International College Hong Kong
Jan 10, 2017

Individual Differences and the Learning Environment

Perhaps the most effective way of exploring how ICHK aligns with the fourth of OECD's transversal conclusions is to step outside of the South East Asian educational environment for a moment and to invoke the principles that have catapulted a European nation, Finland, to the forefront of the global education agenda.

Over the last several years, Finland, and its many innovations, have come to dominate the international conversation about education to the point where to extol the Finnish system has become almost a cliché, yet an unavoidable one given the dearth of systemic alternatives. So, at the risk of becoming just another cheerleader, taking this approach makes good sense because, in many ways, our 5+1 model is a customised iteration of the Finnish principles, maps against them perfectly, and provides for our model’s strengths to be assessed as part of a more wide-ranging debate about education in general.

As hinted at above, however, let me start by noting that, for many experienced educators, it does feel a little odd to see Finland's approach to schooling given such prominence; to see it celebrated as if it were the mysterious solution to an otherwise intractable problem. For, on examination, Finland's superstar status lies in some pretty common-sense assumptions about what is likely to make schools successful sites of learning. That these assumptions are so widely conceived by experts and authorities in other countries as groundbreaking or radical, tells us as much about the ways in which the educational project has been perverted in other parts of the world as it does about Finland’s claims to genius!

In short, Finland’s rise to pre-eminence on the global scene is viewed by many professionals in education with equal parts enthusiasm, bewilderment and frustration.

Central to the Finnish approach are three equally weighted precepts. First, that the quality of teachers is critical to the educational project, not just in their grasp of the knowledge and skills that undergird their subject expertise, but, equally, in the aptness and coherence of their understanding of the psychology of the students with whom they work. This gives rise to a highly professional workforce, competitive in its make-up and demanding to join, with good collective self-esteem, and widely respected in Finnish society.

Second, that the school curriculum should properly reflect the complexity of the world to which it claims to offer an introduction and of which it claims to be a representation. Increasingly, this means that the Finns are breaking away from and transcending the ‘disciplines’ that form the traditional curriculum (narrowly conceived areas labelled ‘Mathematics’, ‘History’, ‘Science’ and so on), and adopting a more interdisciplinary, collaborative and project-based approach to organising learning for their children. This, after all, is how we encounter knowledge in the world.

And, third, and arguably most important, that every single student is genuinely unique, genuinely capable of learning to good advantage and, therefore, is genuinely worthy of the best schools’ interest, attention and support. A corollary of this, and a vital one, is that every child, whatever their attainment profile, has individual needs. Far from being something unusual or “special”, having individual needs is a straightforward and unexceptional dimension of being an individual learner. There is no shame or stigma in “having needs”, because having needs is an ineluctable part of being human.

Once again, I would say: to educators of any appreciable experience, this comes as no surprise, or, at least, not if they have had their ears, eyes and minds open while working with young people. For these professionals, the only mystery is why such a plain and evident set of truths seems to have been systematically ignored by mainstream schooling in pretty much every nation on earth, other than, apparently, Finland.

====================

» Your instructions
According to the article on ICHK and the Finnish approach to schooling, with what three feelings, in equal parts, do many professionals in education view Finland's rise to pre-eminence on the global scene?

====================

Relaxed structures from a DFT study of TaCl5 adsorbed on hydroxylated monoclinic HfO2(-111), with 2.3 terminal OH and 2.3 bridging OH per nm²

They can include metastable forms and reference structures, such as a clean host or a free molecule. Learned potentials proposed many of the starting structures, and made any amorphous part.

A slab (Cl5H12Hf36O78Ta), relaxed in r2SCAN+rVV10 with the first 45 atoms held:
132
Lattice="11.8704 0 0 -4.9449 11.0328 0 0 0 32" pbc="T T F"
H 5.751 0.775 5.004
H 0.148 4.439 5
H 6.411 8.122 5.001
O 6.536 0.742 5.556
O 0.933 4.409 5.553
O 7.196 8.091 5.554
H 7.313 2.317 5.789
H 1.708 5.995 5.787
H -3.897 9.674 5.787
O 7.827 3.063 6.194
O 2.221 6.74 6.193
O -3.384 10.418 6.194
O 10.59 0.437 6.717
O 4.985 4.115 6.717
O -0.62 7.793 6.717
O 4.18 0.523 6.891
O -1.425 4.201 6.891
O 4.84 7.878 6.891
O 1.743 1.992 7.309
Hf 9.5 2.307 7.263
O 8.008 5.67 7.308
Hf 3.895 5.984 7.263
O 2.403 9.348 7.307
Hf -1.71 9.662 7.263
Hf 6.26 0.164 7.485
O 8.253 0.694 7.528
Hf 3.756 2.563 7.468
Hf 0.655 3.841 7.484
O 2.648 4.372 7.528
Hf -1.849 6.241 7.467
Hf 6.92 7.519 7.484
O -2.957 8.05 7.527
Hf 4.416 9.918 7.467
Hf 0.508 0.409 7.787
Hf 6.774 4.087 7.787
Hf 1.168 7.764 7.787
O 5.817 2.115 8.188
O 0.213 5.793 8.187
O 6.478 9.47 8.187
O -0.555 2.245 8.378
O 5.71 5.923 8.378
O 0.104 9.6 8.378
O 8.502 3.201 8.729
O 2.897 6.879 8.728
O -2.708 10.556 8.728
O 3.699 2.778 9.43
O -1.909 6.444 9.437
O 4.365 10.112 9.438
O 6.611 0.142 9.783
O 1.006 3.831 9.788
O 7.283 7.521 9.812
O 0.208 0.285 9.946
O 6.468 3.985 9.941
O 0.861 7.655 9.938
Hf 5.49 1.984 10.293
Hf -0.121 5.661 10.314
Hf 6.15 9.33 10.297
Hf -0.265 2.279 10.543
Hf 0.386 9.631 10.541
O 4.217 0.417 10.59
O -1.379 4.082 10.619
Hf 5.997 5.968 10.577
O 4.883 7.772 10.614
O 9.63 1.668 10.664
Hf 8.512 3.481 10.744
O 4.029 5.366 10.696
O -1.6 9.04 10.682
Hf -2.693 10.866 10.742
Hf 2.907 7.172 10.753
Hf 8.358 0.12 10.979
Hf 2.754 3.8 10.984
Hf -2.819 7.449 11.009
O 1.766 1.805 11.336
O 8.042 5.462 11.347
O 2.419 9.149 11.349
O 7.232 1.949 11.48
O 1.639 5.634 11.502
O -3.975 9.301 11.579
O 4.539 2.998 11.843
O -1.063 6.663 11.866
O 5.225 10.341 11.866
O -0.289 2.506 12.577
O 6.023 6.272 12.614
O 0.357 9.913 12.566
O 8.802 3.487 12.895
O 3.215 7.216 12.939
O -2.418 10.915 12.886
O 8.019 0.008 13.052
O 2.403 3.648 13.073
O -3.178 7.318 13.128
Hf 1.47 1.696 13.508
Hf 7.743 5.316 13.462
Hf 2.104 9.051 13.485
O 5.59 1.387 13.731
Hf -3.617 9.297 13.706
Hf 7.581 1.914 13.808
Hf 4.487 3.216 13.809
O -0.01 5.06 13.752
Hf 1.98 5.603 13.803
Hf 5.155 10.589 13.824
Hf -1.125 6.869 13.906
O 0.897 7.46 13.943
O 6.292 8.738 13.919
O 0.272 0.075 14.044
Hf -1.261 3.455 14.04
O 6.508 3.755 13.962
Hf -0.621 10.85 14.031
Hf 4.954 7.17 14.109
O 4.074 5.221 14.318
O 9.665 1.558 14.417
O -1.641 8.994 14.394
O -2.361 5.268 14.528
O 3.895 9.093 14.484
O 3.256 1.665 14.571
O 0.421 2.713 15.096
O 1.031 10.05 15.101
O 6.741 6.225 15.155
H 0.943 3.454 15.507
H 1.551 10.789 15.516
O 7.285 1.313 15.722
O 1.761 4.984 15.712
O -0.784 6.954 16.137
H 8.034 1.311 16.323
H 2.539 4.97 16.277
H -0.605 7.855 16.432
Cl 8.015 8.49 16.471
H -1.483 6.585 16.704
Cl 4.583 7.367 16.696
Ta 6.812 6.334 17.024
Cl 5.729 4.318 17.375
Cl 8.84 5.295 17.54
Cl 6.588 7.23 19.166

A slab (Cl5H12Hf36O78Ta), relaxed in r2SCAN+rVV10 with the first 45 atoms held:
132
Lattice="11.8704 0 0 -4.9449 11.0328 0 0 0 32" pbc="T T F"
H 5.751 0.775 5.004
H 0.148 4.439 5
H 6.411 8.122 5.001
O 6.536 0.742 5.556
O 0.933 4.409 5.553
O 7.196 8.091 5.554
H 7.313 2.317 5.789
H 1.708 5.995 5.787
H -3.897 9.674 5.787
O 7.827 3.063 6.194
O 2.221 6.74 6.193
O -3.384 10.418 6.194
O 10.59 0.437 6.717
O 4.985 4.115 6.717
O -0.62 7.793 6.717
O 4.18 0.523 6.891
O -1.425 4.201 6.891
O 4.84 7.878 6.891
O 1.743 1.992 7.309
Hf 9.5 2.307 7.263
O 8.008 5.67 7.308
Hf 3.895 5.984 7.263
O 2.403 9.348 7.307
Hf -1.71 9.662 7.263
Hf 6.26 0.164 7.485
O 8.253 0.694 7.528
Hf 3.756 2.563 7.468
Hf 0.655 3.841 7.484
O 2.648 4.372 7.528
Hf -1.849 6.241 7.467
Hf 6.92 7.519 7.484
O -2.957 8.05 7.527
Hf 4.416 9.918 7.467
Hf 0.508 0.409 7.787
Hf 6.774 4.087 7.787
Hf 1.168 7.764 7.787
O 5.817 2.115 8.188
O 0.213 5.793 8.187
O 6.478 9.47 8.187
O -0.555 2.245 8.378
O 5.71 5.923 8.378
O 0.104 9.6 8.378
O 8.502 3.201 8.729
O 2.897 6.879 8.728
O -2.708 10.556 8.728
O 3.703 2.77 9.434
O -1.899 6.445 9.434
O 4.361 10.138 9.432
O 6.621 0.156 9.789
O 1.015 3.843 9.799
O 7.271 7.5 9.788
O 0.202 0.307 9.945
O 6.465 3.976 9.938
O 0.865 7.646 9.944
Hf 5.5 1.973 10.293
Hf -0.116 5.655 10.289
Hf 6.146 9.346 10.307
Hf 5.991 5.957 10.547
Hf 0.397 9.639 10.546
O 4.224 0.41 10.588
Hf -0.271 2.292 10.582
O -1.386 4.092 10.582
O 4.878 7.767 10.586
O 9.641 1.691 10.719
O 4.003 5.359 10.68
Hf 2.913 7.188 10.74
O -1.572 9.018 10.688
Hf -2.694 10.837 10.744
Hf 8.513 3.503 10.757
Hf 8.376 0.119 11
Hf 2.763 3.786 10.981
Hf -2.856 7.468 10.976
O 1.778 1.786 11.334
O 8.017 5.477 11.345
O 2.428 9.155 11.336
O 7.246 1.96 11.509
O -3.968 9.303 11.486
O 1.62 5.636 11.557
O 4.544 2.992 11.845
O -1.061 6.608 11.87
O 5.188 10.328 11.86
O -0.205 2.682 12.614
O 5.956 6.218 12.58
O 0.388 9.934 12.568
O 8.822 3.575 12.937
O 3.22 7.219 12.893
O -2.37 10.87 12.901
O 2.411 3.664 13.085
O -3.19 7.354 13.051
O 3.068 11.001 13.087
Hf 1.496 1.657 13.451
Hf 7.718 5.377 13.499
Hf 2.145 9.065 13.489
Hf 2.022 5.645 13.7
O 6.252 8.729 13.747
O 0.255 0.073 13.83
O 5.61 1.39 13.762
Hf 7.605 1.938 13.796
Hf 4.499 3.207 13.807
Hf -1.115 6.919 13.816
Hf -3.624 9.271 13.787
O 0.891 7.481 13.89
Hf 5.147 10.574 13.866
O 6.506 3.778 13.988
Hf -0.588 10.832 14.05
Hf -1.295 3.504 14.135
O 0.093 5.08 14.102
Hf 5.005 7.164 14.068
O 9.681 1.581 14.214
O 3.987 5.212 14.392
O -1.536 8.912 14.398
O 3.271 1.669 14.523
O -2.351 5.402 14.509
O 3.909 8.994 14.572
O 6.666 6.379 15.101
O 1.089 10.049 15.105
O 0.416 2.397 15.178
H 7.191 7.128 15.506
H 1.619 10.788 15.507
O 7.39 1.314 15.704
O 7.961 8.614 15.686
O 2.123 6.272 15.904
H 1.382 6.812 16.203
H 8.159 1.294 16.284
H -3.173 8.646 16.302
H 2.219 5.53 16.533
Cl 10.656 0.014 16.592
Cl 10.194 3.449 16.744
Ta 0.298 1.898 16.985
Cl 2.025 0.362 17.082
Cl 1.792 3.655 17.577
Cl -0.379 1.814 19.215

A slab (Cl5H12Hf36O78Ta), relaxed in r2SCAN+rVV10 with the first 45 atoms held:
132
Lattice="11.8704 0 0 -4.9449 11.0328 0 0 0 32" pbc="T T F"
H 5.751 0.775 5.004
H 0.148 4.439 5
H 6.411 8.122 5.001
O 6.536 0.742 5.556
O 0.933 4.409 5.553
O 7.196 8.091 5.554
H 7.313 2.317 5.789
H 1.708 5.995 5.787
H -3.897 9.674 5.787
O 7.827 3.063 6.194
O 2.221 6.74 6.193
O -3.384 10.418 6.194
O 10.59 0.437 6.717
O 4.985 4.115 6.717
O -0.62 7.793 6.717
O 4.18 0.523 6.891
O -1.425 4.201 6.891
O 4.84 7.878 6.891
O 1.743 1.992 7.309
Hf 9.5 2.307 7.263
O 8.008 5.67 7.308
Hf 3.895 5.984 7.263
O 2.403 9.348 7.307
Hf -1.71 9.662 7.263
Hf 6.26 0.164 7.485
O 8.253 0.694 7.528
Hf 3.756 2.563 7.468
Hf 0.655 3.841 7.484
O 2.648 4.372 7.528
Hf -1.849 6.241 7.467
Hf 6.92 7.519 7.484
O -2.957 8.05 7.527
Hf 4.416 9.918 7.467
Hf 0.508 0.409 7.787
Hf 6.774 4.087 7.787
Hf 1.168 7.764 7.787
O 5.817 2.115 8.188
O 0.213 5.793 8.187
O 6.478 9.47 8.187
O -0.555 2.245 8.378
O 5.71 5.923 8.378
O 0.104 9.6 8.378
O 8.502 3.201 8.729
O 2.897 6.879 8.728
O -2.708 10.556 8.728
O 3.694 2.748 9.427
O -1.91 6.454 9.439
O 4.363 10.123 9.431
O 6.601 0.137 9.79
O 1.008 3.816 9.785
O 7.289 7.513 9.802
O 0.208 0.288 9.943
O 6.477 3.988 9.937
O 0.86 7.664 9.941
Hf 5.494 1.974 10.289
Hf -0.125 5.662 10.309
Hf 6.156 9.33 10.291
Hf -0.265 2.272 10.54
Hf 6.002 5.968 10.54
O 4.225 0.409 10.649
O -1.384 4.082 10.59
O 4.883 7.773 10.584
Hf 0.38 9.631 10.595
O 9.632 1.669 10.676
Hf 8.516 3.488 10.749
O 4.029 5.372 10.672
Hf 2.901 7.185 10.743
O -1.595 9.028 10.677
Hf -2.69 10.836 10.755
Hf 8.355 0.118 10.972
Hf 2.76 3.813 10.952
Hf -2.823 7.455 11.021
O 1.785 1.766 11.362
O 8.043 5.473 11.369
O 2.408 9.165 11.356
O 7.234 1.945 11.481
O 1.636 5.644 11.477
O -3.979 9.31 11.552
O 4.564 3.031 11.81
O 5.191 10.314 11.849
O -1.066 6.642 11.874
O -0.271 2.565 12.555
O 6.024 6.301 12.571
O 0.297 9.824 12.656
O 8.814 3.482 12.895
O 3.233 7.204 12.895
O 2.423 3.701 13.015
O -2.349 10.81 13.009
O 3.082 11.027 13.069
O -3.115 7.383 13.152
Hf 1.47 1.704 13.488
Hf 7.744 5.338 13.489
Hf 2.113 9.028 13.489
O 5.6 1.412 13.726
Hf 7.608 1.923 13.807
Hf 4.498 3.279 13.758
O -0.001 5.039 13.752
Hf 1.997 5.603 13.775
Hf -3.646 9.322 13.781
Hf 5.128 10.58 13.8
O 0.217 0.127 13.883
O 6.52 3.771 13.936
Hf -1.087 6.801 13.921
O 0.918 7.426 13.898
O 6.287 8.784 13.881
Hf -1.258 3.439 14.043
Hf 5.001 7.16 14.04
Hf -0.559 10.954 14.164
O 9.673 1.551 14.406
O 4.077 5.272 14.369
O 3.27 1.789 14.451
O 9.499 5.248 14.537
O 3.923 9.011 14.551
O -1.679 8.79 14.854
O 0.434 2.689 15.076
O 6.661 6.315 15.058
O 1.163 10.049 15.06
H 0.96 3.438 15.483
H 1.643 10.717 15.596
O 7.305 1.421 15.735
O 1.768 4.905 15.664
H 7.122 6.55 15.884
O -3.731 9.394 15.878
H 2.517 4.886 16.265
H 8.032 1.454 16.361
Cl -0.493 6.809 16.463
H 7.481 9.741 16.497
Cl 3.741 0.046 16.635
Ta -2.036 8.725 16.895
Cl 8.454 6.867 17.459
Cl -3.453 9.849 18.542
Cl -0.562 8.794 18.701

A slab (H12Hf36O78), relaxed in r2SCAN+rVV10 with the first 45 atoms held:
126
Lattice="11.8704 0 0 -4.9449 11.0328 0 0 0 28" pbc="T T F"
H 5.751 0.775 5.004
H 0.148 4.439 5
H 6.411 8.122 5.001
O 6.536 0.742 5.556
O 0.933 4.409 5.553
O 7.196 8.091 5.554
H 7.313 2.317 5.789
H 1.708 5.995 5.787
H -3.897 9.674 5.787
O 7.827 3.063 6.194
O 2.221 6.74 6.193
O -3.384 10.418 6.194
O 10.59 0.437 6.717
O 4.985 4.115 6.717
O -0.62 7.793 6.717
O 4.18 0.523 6.891
O -1.425 4.201 6.891
O 4.84 7.878 6.891
O 1.743 1.992 7.309
Hf 9.5 2.307 7.263
O 8.008 5.67 7.308
Hf 3.895 5.984 7.263
O 2.403 9.348 7.307
Hf -1.71 9.662 7.263
Hf 6.26 0.164 7.485
O 8.253 0.694 7.528
Hf 3.756 2.563 7.468
Hf 0.655 3.841 7.484
O 2.648 4.372 7.528
Hf -1.849 6.241 7.467
Hf 6.92 7.519 7.484
O -2.957 8.05 7.527
Hf 4.416 9.918 7.467
Hf 0.508 0.409 7.787
Hf 6.774 4.087 7.787
Hf 1.168 7.764 7.787
O 5.817 2.115 8.188
O 0.213 5.793 8.187
O 6.478 9.47 8.187
O -0.555 2.245 8.378
O 5.71 5.923 8.378
O 0.104 9.6 8.378
O 8.502 3.201 8.729
O 2.897 6.879 8.728
O -2.708 10.556 8.728
O 3.706 2.774 9.425
O -1.912 6.451 9.44
O 4.365 10.128 9.441
O 6.612 0.128 9.795
O 1.004 3.835 9.77
O 7.297 7.524 9.81
O 0.199 0.283 9.948
O 0.863 7.66 9.94
O 6.484 3.993 9.952
Hf 5.5 1.975 10.288
Hf -0.114 5.653 10.29
Hf 6.147 9.329 10.294
Hf -0.278 2.28 10.531
O 4.227 0.412 10.597
O -1.386 4.082 10.601
Hf 6.017 5.975 10.553
O 4.874 7.775 10.552
Hf 0.368 9.622 10.578
O 9.622 1.659 10.683
O 4.043 5.373 10.712
O -1.614 9.034 10.672
Hf -2.694 10.871 10.725
Hf 8.507 3.504 10.785
Hf 2.911 7.184 10.762
Hf 8.355 0.11 10.991
Hf 2.759 3.809 10.953
Hf -2.816 7.436 11.043
O 1.764 1.825 11.305
O 8.044 5.492 11.415
O 2.385 9.158 11.385
O 7.22 1.93 11.493
O 1.64 5.632 11.489
O -3.984 9.303 11.571
O 4.541 2.997 11.824
O -1.045 6.635 11.846
O 5.194 10.274 11.9
O -0.296 2.504 12.558
O 6.044 6.413 12.56
O 0.249 9.793 12.646
O -2.376 10.95 12.825
O 8.812 3.414 12.899
O 3.206 7.217 12.926
O 2.427 3.671 13.045
O 3.06 11.008 13.091
O -3.003 7.442 13.236
Hf 1.478 1.73 13.468
Hf 2.102 9.017 13.516
Hf 7.661 5.415 13.643
O 5.573 1.408 13.741
O 0.018 4.961 13.705
Hf -3.642 9.419 13.681
Hf 7.565 1.911 13.799
Hf 4.491 3.232 13.781
Hf 2.04 5.606 13.769
O 0.232 0.163 13.934
O 6.498 3.761 13.933
Hf -1.047 6.631 13.872
Hf 5.121 10.57 13.861
Hf -1.301 3.363 14.043
O 0.895 7.4 13.992
Hf 5.091 7.138 14.137
O 6.344 8.85 14.129
Hf -0.664 10.911 14.085
O 4.058 5.243 14.368
O 9.648 1.519 14.476
O 3.247 1.727 14.56
O 9.525 5.166 14.565
O 3.894 9.025 14.584
O 6.631 6.303 15.048
O -2.072 9.622 14.954
O 0.434 2.687 15.09
O 1.006 10.04 15.112
H 0.927 3.452 15.481
H 1.524 10.764 15.546
H -1.573 8.509 15.647
O 7.258 1.347 15.731
O 1.694 5.061 15.704
O -1.149 7.559 15.861
H -0.267 7.733 16.21
H 8.028 1.332 16.305
H 2.458 5.018 16.285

====================

» Exercise output
Enthusiasm, bewilderment and frustration.